From: Joe English <jenglish@crl.com>
Date: Sat, 19 Oct 1996 09:51:31 -0700
To: W3C SGML Working Group <w3c-sgml-wg@w3.org>
Message-Id: <199610191651.AA18323@mail.crl.com>

David G. Durand <dgd@cs.bu.edu> wrote:
> At 11:46 10/18/96, Joe English wrote:

> >(The ambiguity restriction does not matter here: unambiguous content models
> >are a strict subset of regular expressions; any algorithm for matching
> >against general REs will also work for unambigous ones.  In fact,
> >the ambiguity rule can make things *easier* for implementors.)
>
> Yeah, once the check is over. It's doing the check that is unpleasant and
> non-standard.

You don't have to perform the check though, even in
a validating parser:

    "4.329 validating SGML parser: A conforming SGML parser
    that can find and report a reportable markup error if
    (and only if) one exists.

    4.267 reportable markup error:  A failure of a document
    to conform to this International Standard [...] other
    than a semantic error [...] or:
	a) an ambiguous content model
	b) [...]"

    [ 9.3, "Conforming Systems", p. 215]

In other words, 8879 (for better or worse) places the
burden of ensuring non-ambiguity on the DTD designer,
not the parser.

Also note that checking for ambiguity is straightforward --
as long as there are no '&' groups.

> >> and & is easy when you just
> >> parse against the parse tree (which is what people will do).
> >
> >I don't see that '&' is _easy_, but as long as we keep the
> >ambiguity restriction it's at least tractable.
>
> You just keep a flag as to whether the & group is used up yet or not.
> Gross, but servicable and easy....

That only works if the content model is unambiguous:
consider  '( (a,(b|c)) & (a,(b|d)) )' after seeing 'ab...'

> [earlier]
> That means the whole ball of wax, to me. If I had to implement SGML's
> ambiguity I'd implement and ambiguity check and match against the parse
> tree for the model. If I'm parsing that way, what's a single bit of
> additional state per moel token?

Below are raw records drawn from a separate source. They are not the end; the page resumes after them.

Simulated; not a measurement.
{"formula": "NbWMo4", "space_group": "C2/m", "property": "Bader charges", "method": {"name": "r²SCAN, with Bader's analysis of the density", "program": "our DFT code", "known_error": "In our tests on over 100 crystals, our DFT code's and VASP's mean charges of an element differed by 0.01 e in the median, and by about 0.3 e at most, in perchlorates, where our DFT code's match a calculation with all the electrons."}, "notes": ["Sites are numbered by element in the order of the structure's list, and are given only where an element's atoms differ by 0.05 e or more.", "A Bader charge is not an oxidation state: in a salt it's usually smaller, and in an alloy it also counts how the atoms share the space.", "Our own script averages the atoms' charges, and gives any maximum of the density on a bond between two like atoms of a non-metal or metalloid to those atoms.", "Electrons between the atoms, as in an electride, count as an atom's unless the density has a maximum there.", "The values leave out spin–orbit coupling."], "structure": {"cell": {"a": 10.045, "b": 3.175, "c": 6.354, "beta": 108.42}, "sites": [["Nb", "2a", 0, 0, 0], ["W", "2c", 0, 0, 0.5], ["Mo", "4i", 0.3304, 0, 0.6628], ["Mo", "4i", 0.3328, 0, 0.1689]], "relaxed_in": "r²SCAN", "starting_structure": "a calculated one from the Alexandria database"}, "values": {"mean_charges_e": {"Nb": 0.68, "W": -0.2, "Mo": -0.12}, "charges_of_unlike_sites_e": {"Mo1": -0.09, "Mo2": -0.15}, "mean_basin_volumes_Å3": {"Nb": 14.3, "W": 17.3, "Mo": 16.1}}, "ground_state": {"method": "r²SCAN", "program": "our DFT code", "energy_above_hull_meV_per_atom": 4, "magnetic_order": "none"}, "repeats": [{"of": "Bader's analysis", "report": ["The program critic2 divided VASP's r²SCAN density of our DFT code's structure among the atoms by Bader's method.", "Bader charges, in e, as each element's mean: Nb +0.65, W −0.20 and Mo −0.11.", "Where an element's atoms differ, their charges by site are: Mo1 −0.08 and Mo2 −0.15."]}], "run_times": {"this_property": ["Our DFT code, r²SCAN single point with Bader charges (6 atoms, 972 k-points): 48 s on 4 vCPUs (AMD EPYC)."]}}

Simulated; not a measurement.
{"formula": "C12H34Cl2N4O2P2Pt", "space_group": "P-1", "property": "band gap under pressure", "method": {"name": "r²SCAN+rVV10, from cells of slightly less and more volume with the shape and atoms relaxed, at 0 K", "program": "dft", "known_error": "In our tests of r²SCAN on nine mostly stiff crystals without moments, the gap's dE/d ln V was on average 1.0 eV from the measured one and its dE/dP 7 meV per GPa, though a soft crystal's error per GPa can be many times that."}, "notes": ["Its molecules, chains or layers are only weakly bound to one another, so the modulus, and any slope per GPa, is rough.", "The slopes leave out spin–orbit coupling, which can change them.", "The remaining notes are on the crystal's structure and ground state.", "In a crystal of molecules, the gap in r²SCAN+rVV10 was typically 35 to 45% narrower than by G₀W₀ in our tests."], "values": {"gap_slope_with_pressure_meV_per_GPa": -150, "gap_slope_with_log_volume_eV": 1.82, "least_direct_gap_slope_with_log_volume_eV": 1.7, "hydrostatic_bulk_modulus_GPa": 12.1}, "structure": {"cell": {"a": 8.007, "b": 8.379, "c": 9.493, "alpha": 109.66, "beta": 107.46, "gamma": 105.07}, "sites": [["N", "2i", 0.3373, 0.3624, 0.1969], ["N", "2i", 0.3975, 0.1603, 0.0283], ["H", "2i", 0.0142, 0.2434, 0.652], ["H", "2i", -0.0053, 0.3643, 0.3373], ["H", "2i", 0.1639, 0.1363, 0.7245], ["H", "2i", 0.1333, 0.5729, 0.4348], ["H", "2i", 0.1666, 0.6627, 0.0646], ["H", "2i", 0.1697, 0.3439, 0.8669], ["H", "2i", 0.1866, 0.2064, 0.4431], ["H", "2i", 0.2833, 0.7475, 0.2832], ["H", "2i", 0.2634, 0.4082, 0.2616], ["H", "2i", 0.295, 0.0648, 0.5047], ["H", "2i", 0.3034, 0.683, 0.8666], ["H", "2i", 0.3791, 0.8712, 0.1852], ["H", "2i", 0.3601, 0.0486, 0.9205], ["H", "2i", 0.3921, 0.1939, 0.4105], ["H", "2i", 0.3692, 0.5297, 0.6437], ["H", "2i", 0.4312, 0.3997, 0.7497], ["H", "2i", 0.4477, 0.6172, 1.0008], ["Pt", "1a", 0, 0, 0], ["C", "2i", 0.0792, 0.2145, 0.7543], ["C", "2i", 0.2479, 0.7869, 0.1828], ["C", "2i", 0.2667, 0.1884, 0.0821], ["C", "2i", 0.2611, 0.117, 0.4132], ["C", "2i", 0.4373, 0.6661, 0.9061], ["C", "2i", 0.4609, 0.5389, 0.7605], ["P", "2i", 0.1066, 0.9222, 0.2123], ["O", "2i", 0.0921, 0.46, 0.3343], ["Cl", "2i", 0.2352, 0.8341, 0.6494]], "relaxed_in": "r²SCAN+rVV10", "starting_structure": "a measured one from the Crystallography Open Database"}, "ground_state": {"method": "r²SCAN+rVV10", "program": "dft", "energy_above_hull_meV_per_atom": 125, "band_gap_eV": 4.46, "band_gap_with_spin_orbit_eV": 4.37, "magnetic_order": "none"}, "notes_on_the_results": {"notes": ["With 2% less and more volume (steps of 0.02 in ln V), and the shape and atoms relaxed, the pressure changes by +0.26 and −0.22 GPa, which is a bulk modulus of 12.1 GPa. Each 1% of volume changes a by 0.58%, b by 0.41% and c by 0.10%, and the angles too.", "The r²SCAN+rVV10 gap changes by −37 meV when squeezed and by +35 meV when stretched, so dE/d ln V is 1.82 eV and dE/dP is −150.2 meV per GPa.", "The least direct gap changes by −35 meV when squeezed and by +33 meV when stretched, so its dE/d ln V is 1.70 eV and its dE/dP is −140.2 meV per GPa.", "The remaining notes are on the crystal's structure and ground state.", "Its volume ends 5% smaller than in the measured structure from which it began. The calculation leaves out thermal and zero-point expansion."]}, "run_times": {"this_property": ["r²SCAN+rVV10 relaxation in a fixed cell, 11 runs (57 atoms, 80 k-points): from 31 s (1 step) to 2.1 min (7 steps) on 16 vCPUs (Intel Xeon), summing to 14 min.", "r²SCAN+rVV10 single point with band energies, 3 runs (57 atoms, 3×3×3 k-mesh): from 17 s (bands at 68 k-points) to 28 s (bands at 83 k-points) on 16 vCPUs (Intel Xeon), summing to 69 s.", "Together these used 3.9 vCPU-hours."]}}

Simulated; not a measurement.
{"formula": "Cs2RbHfOF5", "space_group": "I4mm", "property": "spin–orbit splittings at the band edges", "method": {"name": "r²SCAN with spin–orbit coupling", "program": "dft", "known_error": "In our tests on 11 semiconductors with no atom heavier than tellurium, r²SCAN's split-off energies were typically 5% under the measured ones (in Carrier and Wei, arXiv:cond-mat/0403409), while its gaps are usually too narrow, and its spin splittings have had only one test against measurement (Sakano et al., arXiv:1205.3005)."}, "notes": ["The bands, and so the gap, were made self-consistent with spin–orbit coupling, with no atom moved.", "The remaining notes are on the crystal's structure and ground state.", "The gap of a halide in r²SCAN is typically 25 to 35% too narrow, by our tests."], "values": {"r²SCAN_gap_without_the_coupling_eV": 5.22, "r²SCAN_gap_with_the_coupling_eV": 5.19, "valence_top_at": "Γ", "conduction_bottom_at": "Γ", "valence_spin_splitting_meV": 0, "valence_spin_splitting_coefficient_α_eV_Å": "under 0.05", "conduction_spin_splitting_meV": 0, "conduction_spin_splitting_coefficient_α_eV_Å": "under 0.05"}, "structure": {"cell": {"a": 6.662, "c": 9.543}, "sites": [["Cs", "4b", 0, 0.5, 0], ["Rb", "2a", 0, 0, 0.2423], ["Hf", "2a", 0, 0, 0.7591], ["O", "2a", 0, 0, 0.9551], ["F", "2a", 0, 0, 0.5295], ["F", "8c", 0.2155, 0.2155, 0.7335]], "relaxed_in": "r²SCAN", "starting_structure": "a calculated one from the Alexandria database"}, "ground_state": {"method": "r²SCAN", "program": "dft", "energy_above_hull_meV_per_atom": 16, "magnetic_order": "none"}, "notes_on_the_results": {"notes": ["Without the coupling, the valence edge at Γ has three levels within 112 meV. With it, the second pair of levels there lies 21 meV lower than the first, and the third 173 meV lower. The closest fit to one threefold level has a split-off energy of 117 meV. That doesn't count as a value, since the fit misses one of the levels by 15 meV.", "Without the coupling, the conduction edge isn't a threefold level that lies clear of the other bands, so it gets no split-off energy.", "Spins at the valence edge: the band's two branches lie within 1 meV of each other. Near Γ they have no splitting that is linear in k, or one with a coefficient under 0.05 eV Å. The fit gives about 0.009, which is too small to be resolved here.", "Spins at the conduction edge: the band's two branches lie within 1 meV of each other. Near Γ they have no splitting that is linear in k, or one with a coefficient under 0.05 eV Å. The fit gives about 0.005, which is too small to be resolved here."]}, "run_times": {"this_property": ["r²SCAN+SOC single point with band energies (10 atoms, 75 k-points, with a search for the band edges over many further k-points): 52 s on 16 vCPUs (AMD EPYC)."]}}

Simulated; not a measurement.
{"formula": "LiNpRh2", "space_group": "P4/mmm", "property": "electric field gradients and quadrupole couplings", "method": {"name": "r²SCAN", "program": "dft", "known_error": "In our tests on 74 crystals, none a known magnet or with a U, 83 quadrupole couplings lay typically 10% from the measured ones, but small ones can be far off, and in four salts with nearly degenerate d orbitals Fe's Mössbauer splittings were mostly 1.6 to 3 times too large."}, "notes": ["The gradients are for atoms at rest. Vzz is the tensor's principal value of largest size. A coupling is the size of eQVzz/h, for the isotope's tabulated quadrupole moment Q (Stone, IAEA, INDC(NDS)-0833, 2021).", "Spin–orbit coupling is left out, which can move the gradients at and beside Np. In our tests it moved some heavy elements' by next to nothing, and Bi's in Bi₂Se₃ by over half.", "The remaining notes are on the crystal's structure and ground state.", "A partly filled 5f shell has several states in r²SCAN, and a calculation can end in one that is up to 0.1 eV per atom above the lowest, with another gap and another ranking of the magnetic orders. In our tests, r²SCAN's volumes for metals with moments on uranium, plutonium or americium ran from 6% too small to 15% too large.", "The ground state's moments on neptunium are the spins alone, without the orbital moments that spin–orbit coupling brings. The real moments on neptunium, and their order, may be quite different, and in many such metals they vanish.", "DFT can miss strong correlation in the 5f bands of neptunium, so the real states at the Fermi level may be quite different.", "r²SCAN can give a metal moments that are too large, or that the real one lacks, and can choose the wrong order."], "caution": "Some of these results are doubtful; see the notes after them.", "structure": {"cell": {"a": 4.189, "c": 3.673}, "sites": [["Li", "1a", 0, 0, 0], ["Np", "1c", 0.5, 0.5, 0], ["Rh", "2e", 0, 0.5, 0.5]], "relaxed_in": "r²SCAN", "starting_structure": "a calculated one from the Open Quantum Materials Database"}, "values": {"sites": {"Li": {"Vzz_1e21_V_per_m2": -0.22, "asymmetry": 0.01, "Vzz_axis": "along c", "isotope": "7Li", "quadrupole_coupling_size_MHz": 0.21, "highest_NQR_line_MHz": 0.105}, "Np": {"Vzz_1e21_V_per_m2": null}, "Rh": {"Vzz_1e21_V_per_m2": -12.5, "asymmetry": 0.04}}}, "ground_state": {"method": "r²SCAN", "program": "dft", "energy_above_hull_meV_per_atom": 0, "magnetic_order": "antiferromagnetic"}, "notes_on_the_results": {"notes": ["In 10²¹ V/m², Vzz comes out as +9.94 (asymmetry 0.22) at Np. That isn't given as a value, since the f shell may be partly filled, and this calculation can't be relied on for which of its orbitals are filled.", "At Rh, a coarser mesh of k-points may change the gradient by up to a quarter, or by 0.04 × 10²¹ V/m² where it is small.", "The gradients are those of the magnetic state, whose order, uneven filling of the orbitals or slight distortion can give a site a gradient or an asymmetry that the structure's symmetry forbids. Where it makes a site's atoms differ, the largest is given. Vzz runs from −12.5 to −11.4 at Rh. An NQR line leaves out the hyperfine field of that order, which would split it.", "The remaining notes are on the crystal's structure and ground state.", "In its magnetic order, a distortion strains the crystal by up to 0.4%, which is averaged out in the structure that is given."]}, "run_times": {"this_property": ["r²SCAN single point with electric field gradients (16 atoms, 720 k-points, spin-polarised): 8.8 min on 32 vCPUs (Intel Xeon).", "r²SCAN single point with electric field gradients (16 atoms, 336 k-points, spin-polarised): 69 s on 16 vCPUs (AMD EPYC).", "Together these used 5.0 vCPU-hours."]}}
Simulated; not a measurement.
{"formula": "CaNi4Cu8", "space_group": "I4/mmm", "property": "orbital make-up of the electronic states", "method": {"name": "r²SCAN, with Löwdin's projections of the states", "program": "our DFT code", "known_error": "In our tests on 61 crystals, our DFT code and VASP agreed within 0.05 eV on a centre and 1 point on a share nine times in ten, but another choice of orbitals often changes a share by 10 to 60% of itself, and typically moves a centre by 0.1 eV, or by 0.3 for an early metal's d and 0.7 for a metal's p."}, "notes": ["Our DFT code projects the states on free atoms' orbitals, made orthogonal by Löwdin's method, and our own script averages over energy, so counts and shares are approximate.", "A shell's centre is the mean energy of the middle 80% of its filled states, over all its element's atoms, and its marks are the means around their 10% and 90% points. Its count includes its share of the bonds, so a formally empty shell has one too.", "Energies are from the Fermi level, and states are counted down to −12 eV. A shell may have gaps between its marks, so its centre is a mean and needn't be a level. Weight in a distant band can pull a mark far out, and the centre too.", "Densities of states are of both spins, and are converged to about 5%, except beside narrow peaks and in dips. Those at the Fermi level are averaged over about 0.1 eV, so beside a steep edge they take in its tail.", "The rest of the states lies in shells that aren't named, such as most elements' outer s, or in no orbital, as between the atoms. Most metals' empty p shells aren't projected on, so their neighbours' counts and shares take in part of that weight.", "The empty d shell of Ca is projected on for the shares, and not for the counts.", "The d shell of Ca is wide enough to take in part of the neighbours' states, so its weight at the Fermi level can be too high."], "values": {"filled_shells": {"Ni 3d": {"electrons_per_atom": 9.0, "centre_eV": -1.63, "lower_mark_eV": -3.7, "upper_mark_eV": -0.5}, "Cu 3d": {"electrons_per_atom": 9.8, "centre_eV": -2.96, "lower_mark_eV": -4.2, "upper_mark_eV": -1.5}}, "states_at_the_fermi_level_per_eV_per_atom": 0.51, "mean_states_per_eV_per_atom_in_ranges_from_the_fermi_level": {"−1.5 to 0 eV": 1.48, "−0.3 to 0 eV": 0.62, "0 to 0.3 eV": 0.43, "0 to 1.5 eV": 0.37}, "shares_at_the_fermi_level_percent": {"Ni 3d": 56, "Cu 3d": 16, "Ca 3d": 2, "the rest": 26}, "states_at_the_fermi_level_per_eV_per_atom_of_its_element": {"Ca 3d": 0.14, "Ni 3d": 0.93, "Cu 3d": 0.13}}, "structure": {"cell": {"a": 8.296, "c": 4.722}, "sites": [["Ca", "2a", 0, 0, 0], ["Ni", "8f", 0.25, 0.25, 0.25], ["Cu", "8i", 0.3522, 0, 0], ["Cu", "8j", 0.2722, 0.5, 0]], "relaxed_in": "r²SCAN", "starting_structure": "a calculated one from the Alexandria database"}, "ground_state": {"method": "r²SCAN", "program": "our DFT code", "energy_above_hull_meV_per_atom": 29, "magnetic_order": "none"}, "notes_on_the_results": {"notes": ["Within 1.5 eV of the Fermi level the density of states, per eV and atom and averaged over about 0.1 eV, is highest (2.87) at −0.95 eV. Within 1.5 eV of the Fermi level it is lowest (0.31) at +1.00 eV."]}, "run_times": {"this_property": ["Our DFT code, r²SCAN single point with density of states, 2 runs (13 atoms, 9×9×9 k-mesh, 16×16×16 k-mesh for the density of states): 35 to 67 s each on 16 vCPUs.", "Of these, the runs added for the analysis of the shells (methods run: r²SCAN) used 18 vCPU-minutes.", "Of these, the runs added for the analysis of the Fermi level (methods run: r²SCAN) used 9.3 vCPU-minutes.", "A calculation may also rest on runs that weren't added for it."]}}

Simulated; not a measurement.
{"formula": "YAuZn3", "space_group": "P2_1/m", "property": "plasma frequency and Fermi velocity", "method": {"name": "r²SCAN", "program": "The DFT code and BoltzTraP2 26.3.1", "known_error": "In our tests on 28 metals, its plasma frequencies missed the measured ones by 13% in the median and were mostly too high, most of all in the magnets Fe and FeSn, at 1.7 and 2.6 times the measured."}, "notes": ["BoltzTraP2 interpolated the bands from 846 irreducible k-points. The sums over the Fermi surface are at 300 K, without spin–orbit coupling. The plasma frequency is Drude's, unscreened. All electrons are taken to have one mean free path λ, which isn't calculated. Correlations that make electrons heavier are left out."], "structure": {"cell": {"a": 5.628, "b": 5.309, "c": 5.992, "beta": 91.44}, "sites": [["Y", "2e", 0.1576, 0.25, 0.1635], ["Au", "2e", 0.6493, 0.25, 0.9539], ["Zn", "2e", 0.9431, 0.25, 0.6151], ["Zn", "4f", 0.3436, 0.0044, 0.6607]], "relaxed_in": "r²SCAN", "starting_structure": "a calculated one from the Alexandria database"}, "values": {"plasma_frequency_eV": 4.6, "rms_fermi_velocity_1e5_m_per_s": 6.21, "resistivity_times_mean_free_path_1e-16_ohm_m2": 16.8, "lowest_plasma_frequency_eV": 4.31, "highest_plasma_frequency_eV": 4.99, "resistivity_times_mean_free_path_along_best_axis_1e-16_ohm_m2": 15.3, "resistivity_times_mean_free_path_along_worst_axis_1e-16_ohm_m2": 19.2}, "ground_state": {"method": "r²SCAN", "program": "dft", "energy_above_hull_meV_per_atom": 39, "magnetic_order": "none"}, "notes_on_the_results": {"notes": ["The plasma frequency is 4.99 eV at 8° from [101], 4.49 at 12° from [10−1] and 4.31 along b, with a root mean square of 4.60. On their own k-mesh, these sums have 0.38 states per eV and atom at the Fermi level.", "The resistivity times λ is 15.3 × 10⁻¹⁶ Ω m² at 4° from [101], 16.2 along b and 19.2 at 7° from [10−1], with a harmonic mean of 16.8."]}, "run_times": {"this_property": ["r²SCAN single point with band energies, 5 runs (10 atoms, 250 k-points): from 7 s (bands at 120 k-points) to 18 s (bands at 846 k-points) on 16 vCPUs (AMD EPYC), summing to 65 s.", "BoltzTraP2, band interpolation and Boltzmann transport, 3 runs (10 atoms, 4 bands): from 8 s (120 irreducible k-points) to 10 s (846 irreducible k-points) on 4 vCPUs (Intel Xeon), summing to 27 s.", "Together these used 19 vCPU-minutes."]}}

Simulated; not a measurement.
{"formula": "RbK2Rh3F12", "space_group": "R-3m", "property": "spin–orbit splittings at the band edges", "method": {"name": "r²SCAN with spin–orbit coupling", "program": "dft", "known_error": "In our tests on 11 semiconductors with no atom heavier than tellurium, r²SCAN's split-off energies were typically 5% under the measured ones (in Carrier and Wei, arXiv:cond-mat/0403409), while its gaps are usually too narrow, and its spin splittings have had only one test against measurement (Sakano et al., arXiv:1205.3005)."}, "notes": ["The bands, and so the gap, were made self-consistent with spin–orbit coupling, with no atom moved.", "The crystal has an inversion, which with time reversal keeps every level twofold, so no band's spins are split.", "Coordinates of k are in the reciprocal axes of the conventional cell.", "The remaining notes are on the crystal's structure and ground state.", "In our tests on compounds of Rh, Ir, Pd, Pt or Au with oxygen or a halogen, the gap in r²SCAN was typically 30 to 50% narrower than HSE06's, which may itself be too wide."], "caution": "Some of these results are doubtful; see the notes after them.", "structure": {"cell": {"a": 7.332, "c": 18.406}, "sites": [["Rb", "3a", 0, 0, 0], ["K", "6c", 0, 0, 0.3737], ["Rh", "9d", 0.5, 0, 0.5], ["F", "18h", 0.1357, 0.8643, 0.1435], ["F", "18h", 0.1359, 0.8641, 0.7292]], "relaxed_in": "r²SCAN", "starting_structure": "a calculated one from the Alexandria database"}, "values": {"r²SCAN_gap_without_the_coupling_eV": 1.5, "r²SCAN_gap_with_the_coupling_eV": 1.39, "valence_top_at": "zone-boundary point k = (0, 0, 1.5)", "conduction_bottom_at": "Γ", "valence_spin_splitting_meV": 0, "valence_spin_splitting_coefficient_α_eV_Å": 0, "conduction_spin_splitting_meV": 0, "conduction_spin_splitting_coefficient_α_eV_Å": 0}, "ground_state": {"method": "r²SCAN", "program": "dft", "energy_above_hull_meV_per_atom": 26, "magnetic_order": "none"}, "notes_on_the_results": {"notes": ["Without the coupling, the valence edge at the zone-boundary point k = (0, 0, 1.5) has three levels within 68 meV. With it, the second pair of levels there lies 101 meV lower than the first, and the third 147 meV lower. The closest fit to one threefold level has a split-off energy of 109 meV, with the reverse of the coupling's sign in p orbitals. That doesn't count as a value, since without the coupling another level lies only 180 meV beyond them, and may be among those pairs.", "Without the coupling, the conduction edge isn't a threefold level that lies clear of the other bands, so it gets no split-off energy."]}, "run_times": {"this_property": ["r²SCAN+SOC single point with band energies (18 atoms, 50 k-points, with a search for the band edges over many further k-points): 26 s on 16 vCPUs (Intel Xeon)."]}}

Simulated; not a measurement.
{"formula": "TiNiCuAl", "space_group": "F-43m", "property": "relaxed structure and formation energy", "method": {"name": "r²SCAN", "program": "dft", "known_error": "On alloys and other crystals with few anions or none in our tests, it missed measured formation enthalpies by 0.05 eV per atom and volumes by 1.5% on average. Its competing phases and elements may have used any of our builds. Put on one zero, their energies agreed within 0.13 meV per atom in nine of ten, but about one magnetic run in fifty ended in another state."}, "notes": ["A learned potential took the relaxation's first steps, and DFT finished it. No distortion of lower symmetry was looked for, except any that an order of spins or orbitals brings, so the crystal may be unstable against one.", "The hull is built from a list of measured and predicted phases of these elements, in the same method. Most of those were relaxed by a learned potential and then loosely by DFT, which in a few left the potential's cell as it was.", "In our tests the cohesive energies of 22 transition metals missed by 0.4 eV per atom on average, and a compound carries its elements' errors in proportion.", "The states at the Fermi level are averaged over about 0.1 eV.", "The formation energy is relative to ω-Ti (lower in r²SCAN than its usual form), ferromagnetic fcc Ni, fcc Cu and fcc Al.", "Our list of phases has no other structure of this formula, so none was compared."], "values": {"formation_energy_eV_per_atom": -0.502, "energy_above_hull_meV_per_atom": 0, "cohesive_energy_eV_per_atom": 4.71, "band_gap_eV": 0.0, "states_at_fermi_level_per_eV_per_atom": 0.45, "unenhanced_sommerfeld_coefficient_mJ_per_K2_per_mol_of_atoms": 1.06, "density_g_per_cm3": 6.35, "volume_Å3_per_atom": 12.89, "magnetic_order": "none", "dimensions_of_bonding": 3, "is_polar": false, "nearest_neighbours_Å": {"Ni–Al": 2.56, "Ti–Cu": 2.56, "Ti–Ni": 2.56}, "neighbours": {"Ti": "4 Ni at 2.56 Å, 4 Cu at 2.56 Å and 6 Al at 2.95 Å", "Ni": "4 Ti at 2.56 Å, 4 Al at 2.56 Å and 6 Cu at 2.95 Å", "Cu": "4 Ti at 2.56 Å, 4 Al at 2.56 Å and 6 Ni at 2.95 Å", "Al": "4 Ni at 2.56 Å, 4 Cu at 2.56 Å and 6 Ti at 2.95 Å"}, "lowest_mixture_of_other_formulas": [{"formula": "Cu2TiAl", "space_group": "Fm-3m", "share_of_atoms": 0.5, "formation_energy_eV_per_atom": -0.337, "structure_is_from": "the Materials Project"}, {"formula": "Ni2TiAl", "space_group": "Fm-3m", "share_of_atoms": 0.5, "formation_energy_eV_per_atom": -0.636, "structure_is_from": "the Materials Project"}], "energy_above_that_mixture_meV_per_atom": -16}, "structure": {"cell": {"a": 5.909}, "sites": [["Ti", "4a", 0, 0, 0], ["Ni", "4c", 0.25, 0.25, 0.25], ["Cu", "4d", 0.75, 0.75, 0.75], ["Al", "4b", 0.5, 0.5, 0.5]], "relaxed_in": "r²SCAN", "before_relaxation": {"source": "a calculated one from the Alexandria database", "space_group": "F-43m", "cell": {"a": 5.96}, "sites": [["Ti", "4a", 0, 0, 0], ["Ni", "4c", 0.25, 0.25, 0.25], ["Cu", "4d", 0.75, 0.75, 0.75], ["Al", "4b", 0.5, 0.5, 0.5]]}}, "notes_on_the_results": {"notes": ["The relaxed crystal is itself among the listed phases, one from Alexandria.", "No lower state came from starting with parallel or opposed spins."]}, "run_times": {"relaxation_and_ground_state": ["The learned potential PET-OMat, first guess at the structure, which DFT may not use (4 atoms): 8 s on 4 vCPUs (AMD EPYC).", "r²SCAN single point, 8 runs: from 5 s (4 atoms, 864 k-points, light settings) to 22 s (8 atoms, 432 k-points, spin-polarised, light settings) on 4 vCPUs (Intel Xeon), summing to 87 s.", "r²SCAN relaxation, 2 runs (4 atoms, 4 steps): 17 s (9×9×9 k-mesh) and 24 s (16×16×16 k-mesh) on 4 vCPUs (Intel Xeon).", "r²SCAN single point with band energies (4 atoms, 1,024 k-points, bands at 145 k-points): 14 s on 4 vCPUs (Intel Xeon).", "Together these used 10 vCPU-minutes."]}}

As I say, I'm not emotional about kereping
> &, just don't see why not.

Since '&' groups are the only feature that makes the ambiguity
restriction difficult to test for, and it's also the only feature
(other than OMITTAG [1]) that makes the restriction desirable from
the implementor's point of view, the logical conclusion would
be to drop '&' groups.  (Not that I am advocating that position --
I think XML should keep both '&' groups and the ambiguity restriction,
but should not require validating parsers to check the latter.)

[1] Final note: OMITTAG, in particular start-tag omission,
*cannot work* unless content models are unambiguous and deterministic.
This is because of the way "contextually require element" is defined in
the standard.

--Joe English

  jenglish@crl.com

Received on Saturday, 19 October 1996 12:50:54 UTC